How To Get The Maple Flavor Out Of Bacon

Variety definitely has its place, but at times it can be more of a burden than a blessing. This is especially true these days when grocery shopping.

For practically every type of food sold at the grocery store, there are at least two if not four or five options. One example would be baked beans. There are original, brown sugar and honey, bold and spicy, barbecue, homestyle, country style, maple cured bacon, onion, and vegetarian — to name just a few. Having so many options can be nice, but very often it is also confusing and at times even frustrating. The days of sending Hubby to the store to pick up a can of beans without explicit instructions as to which ones I want are over.

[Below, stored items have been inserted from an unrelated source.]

Relaxed structures from a DFT study of a free-standing (112) film of 6 cation layers cut from tetragonal (P42/nmc) ZrO2; indexed on a 3.6 × 3.6 × 5.2 Å cell, bare

They can include metastable forms, forms that only their symmetry keeps from distorting, and reference structures, such as a clean host or a free molecule. Many lattices were held, and may come from another functional. Learned potentials proposed many of the starting structures, and made any amorphous part.

A film (24 O and 12 Zr atoms), relaxed in r2SCAN+rVV10:
36
Lattice="5.0837 0 0 0 7.2749 0 0 0 23.5" pbc="T T F"
O 1.064 1.417 7.041
O 3.914 5.79 7.011
O 1.458 5.9 7.194
Zr 2.72 4.201 7.448
Zr 2.635 0.289 7.483
O 3.565 2.294 7.543
O 0.91 3.807 8.347
Zr 0.189 1.96 8.791
Zr 0.157 5.769 8.766
O 3.975 0.188 9.117
O 1.454 0.242 9.235
O 3.45 4.594 9.226
O 3.971 2.328 10.616
O 1.433 2.428 10.72
O 0.878 5.184 10.654
Zr 2.728 0.615 10.942
Zr 2.691 4.087 11.107
O 3.422 6.056 11.509
O 0.882 0.302 11.995
Zr 0.148 2.27 12.396
Zr 0.186 5.743 12.56
O 3.421 1.173 12.848
O 3.975 3.93 12.783
O 1.429 4.029 12.885
O 0.91 1.766 14.276
O 3.997 6.113 14.268
O 1.434 6.168 14.385
Zr 2.701 0.586 14.737
Zr 2.732 4.396 14.71
O 3.453 2.549 15.157
O 1.03 4.063 15.964
Zr 0.095 6.067 16.019
Zr 0.181 2.157 16.055
O 4.004 0.457 16.309
O 1.376 0.567 16.489
O 3.611 4.936 16.461

A film (24 O and 12 Zr atoms), relaxed in r2SCAN+rVV10:
36
Lattice="5.0837 0 0 0 7.2749 0 0 0 23.3" pbc="T T F"
O 1.915 2.263 7.04
O 4.325 2.266 6.985
O 1.915 5.902 7.04
O 4.325 5.902 6.985
Zr 3.201 0.446 7.339
Zr 3.202 4.084 7.339
Zr 0.605 2.264 8.557
Zr 0.605 5.902 8.557
O 4.562 0.446 8.813
O 4.562 4.084 8.813
O 1.957 0.445 8.912
O 1.957 4.083 8.912
O 1.116 2.265 10.676
O 1.116 5.902 10.676
O 3.592 2.264 10.786
O 3.592 5.902 10.786
Zr 2.586 0.445 10.974
Zr 2.586 4.083 10.974
Zr 5.031 2.264 12.329
Zr 5.031 5.902 12.329
O 4.025 0.445 12.517
O 4.025 4.083 12.517
O 1.417 0.445 12.625
O 1.417 4.083 12.625
O 0.581 2.264 14.389
O 0.581 5.902 14.389
O 3.06 2.263 14.487
O 3.06 5.901 14.487
Zr 1.933 0.445 14.743
Zr 1.933 4.083 14.743
Zr 4.42 2.263 15.961
Zr 4.42 5.901 15.962
O 0.624 0.446 16.26
O 3.297 0.444 16.315
O 0.623 4.083 16.26
O 3.297 4.082 16.314

A film (24 O and 12 Zr atoms), relaxed in r2SCAN+rVV10 with its symmetry held:
36
Lattice="5.0837 0 0 0 7.2749 0 0 0 23.3" pbc="T T F"
O 1.317 2.045 7.016
O 3.767 5.682 7.016
O 3.774 2.336 7.213
O 1.31 5.974 7.213
Zr 2.462 0.416 7.375
Zr 2.622 4.054 7.375
O 3.852 0.294 8.822
Zr 0.005 2.216 8.757
O 1.232 3.932 8.822
Zr 5.079 5.854 8.757
O 1.287 0.518 9.078
O 3.796 4.155 9.078
O 3.877 2.082 10.592
O 1.206 5.719 10.592
Zr 2.575 0.464 10.851
O 1.336 2.391 10.903
Zr 2.509 4.101 10.851
O 3.748 6.028 10.903
O 1.206 0.319 12.397
Zr 5.05 2.246 12.449
O 3.878 3.957 12.397
Zr 0.033 5.884 12.449
O 3.748 0.628 12.708
O 1.335 4.266 12.708
O 1.255 2.193 14.222
O 3.829 5.83 14.222
Zr 2.537 0.494 14.543
O 3.773 2.416 14.478
Zr 2.547 4.131 14.543
O 1.31 6.054 14.478
Zr 0.08 2.294 15.925
Zr 5.003 5.931 15.925
O 3.852 0.374 16.087
O 1.232 4.011 16.087
O 1.225 0.666 16.284
O 3.858 4.303 16.284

Paying attention to every label and double checking every item you pick from the shelves is essential if you want to get home and not have to run right back out to the store because you picked up the wrong thing. Unless, of course, you can somehow “fix” what you bought to work in whatever you are making that night.

This afternoon Grace and I did some grocery shopping for a few things I needed for dinner as well as the upcoming Memorial Day holiday.  One of the items on my list was thick sliced bacon. As we walked up and down the aisles, I grabbed a package of thick sliced bacon and when our list was complete headed for the checkout and then home.

When it came time to make dinner I pulled out the bacon and to my dismay discovered that I’d picked up maple bacon instead of smoked. I hadn’t even thought to look any farther than “thick sliced.” I knew full well that there were more flavor options than smoked, and yet in the rush to get my shopping done, I forgot to double check.

Not wanting to go back out to fight rush-hour traffic back to the store, I opted to search for a way to “fix” the bacon I had. In Googling how to remove the maple flavor, there were no suggestions. They only thing that came close was how to remove the smoke flavor or too much salt from bacon. I already knew how to do this, but had hoped that there was some miracle cure for the maple flavor.

Deciding I had to try something, I opted to see if the same method for removing the smoke or salt would work on the maple. Removing the bacon from the package I washed it under running cold water and then put it in a bowl of ice water for 15 minutes. Next I rinsed the bacon again, put it in a fry pan with two cups of water, brought it to a full boil, and cooked it until most of the water was gone, about 15 minutes.


From there I continued to cook the bacon until it was crisp.

Finally it was time to see if I’d wasted $5.99 on a package of bacon and would have to go back out to the store. I tasted it. Wow, not a hint of maple flavor was left. Unfortunately all of the wonderful saltiness of the bacon was gone as well, but this could easily be remedied by adding some salt to the recipe I was using the bacon in.

Washing, soaking, boiling/blanching, and then cooking had worked. So, if you happen to buy the wrong type of bacon flavor, be it maple, smoked, or perhaps one that’s just too salty, the same technique will work to remedy your error. Maybe not something I would want to make a habit of doing, but it sure saved me today, and for this I am — Simply Grateful.